Closure of regular languages under "inverse second half"

Question

Theorem. Show that if $L$ is regular, then so is $$ \varphi(L)=\left\{w \in \Sigma^{*} \mid \text {there exists an } \alpha \in \Sigma^{*} \text { with }|\alpha|=|w| \text { and } \alpha w \in L\right\} $$ Proof. Let $L$ be a regular language. Because $L$ is regular, there exists a DFA $M$ that accepts it. We construct out of $M$ a $\lambda$NFA $M'$ whose language is $\varphi(L)$.

We can think of a computation of $M$ as moving a token across the states of $M$. The machine $M'$ will reuse the states of $M$, but will use three tokens: white, red and blue. Initially, the blue token is put on $q_0$ (the initial state of $M$), and the white and red tokens are put on a nondeterministically guessed state (both tokens on the same state).

1. Describe the transitions of $M'$.
2. Describe the acceptance condition of $M'$.

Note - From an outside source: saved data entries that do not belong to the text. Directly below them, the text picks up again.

Compound  Space group  Method  Constant-volume specific heat capacity at 298 K [J g⁻¹ K⁻¹]
GaYSr$_{2}$S$_{5}$  #36  ML-r2SCAN  0.417
Co$_{3}$CdCeLa$_{3}$Ge$_{9}$  #156  ML-r2SCAN  0.271
RhCO$_{3}$F  #190  ML-r2SCAN+U  0.525
Ca$_{3}$Sm$_{2}$Mo$_{6}$O$_{18}$  #167  ML-r2SCAN  0.436
MgSrBaSbAs  #36  ML-r2SCAN+rVV10  0.268
perovskite gadolinium indate  -  ML-r2SCAN  0.316
CuAgSb$_{2}$S$_{4}$  #121  ML-r2SCAN+rVV10  0.343
ScF$_{3}$ (scandium fluoride)  #63  ML-r2SCAN  0.829
Mn$_{2}$AsS$_{6}$  #162  ML-r2SCAN+rVV10  0.527
VCl$_{5}$ (vanadium pentachloride)  #2  ML-r2SCAN+rVV10  0.602
Al$_{4}$SrS$_{7}$  #31  ML-r2SCAN  0.594
CdLa$_{2}$S$_{4}$  #227  ML-r2SCAN+rVV10  0.317
CaLiC$_{3}$O$_{3}$N$_{3}$  #2  ML-r2SCAN  0.919
TaNbGaF11  P3121  ML-r2SCAN  0.519
Hf$_{6}$Y$_{3}$N$_{11}$  #100  ML-r2SCAN  0.258
Ag$_{3}$SeO$_{4}$F  #215  ML-r2SCAN  0.394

Could someone please help me with that? I research regular expressions, DFAs, NFAs, and conversions between all of theses, but I still don't know how to solve this question.

Answer 1

The white token is a placeholder, which just remembers the original state of the red token (of course, the roles of these two tokens can be switched); this is the state at which $M$ would be after reading $\alpha$. The red token corresponds to the $w$ part of the word, and the blue token to its $\alpha$ part.

When reading a symbol, the red token advances according to the rules of $M$, the white token stays put, and the blue token guesses a symbol and advances according to the rules of $M$ (in effect, it guesses one symbol of $\alpha$).

The machine accepts if the blue and white tokens are at the same state (so we guessed correctly the state at which $M$ is after reading $\alpha$), and the red token is at an accepting state of $M$ (so $\alpha w \in L$).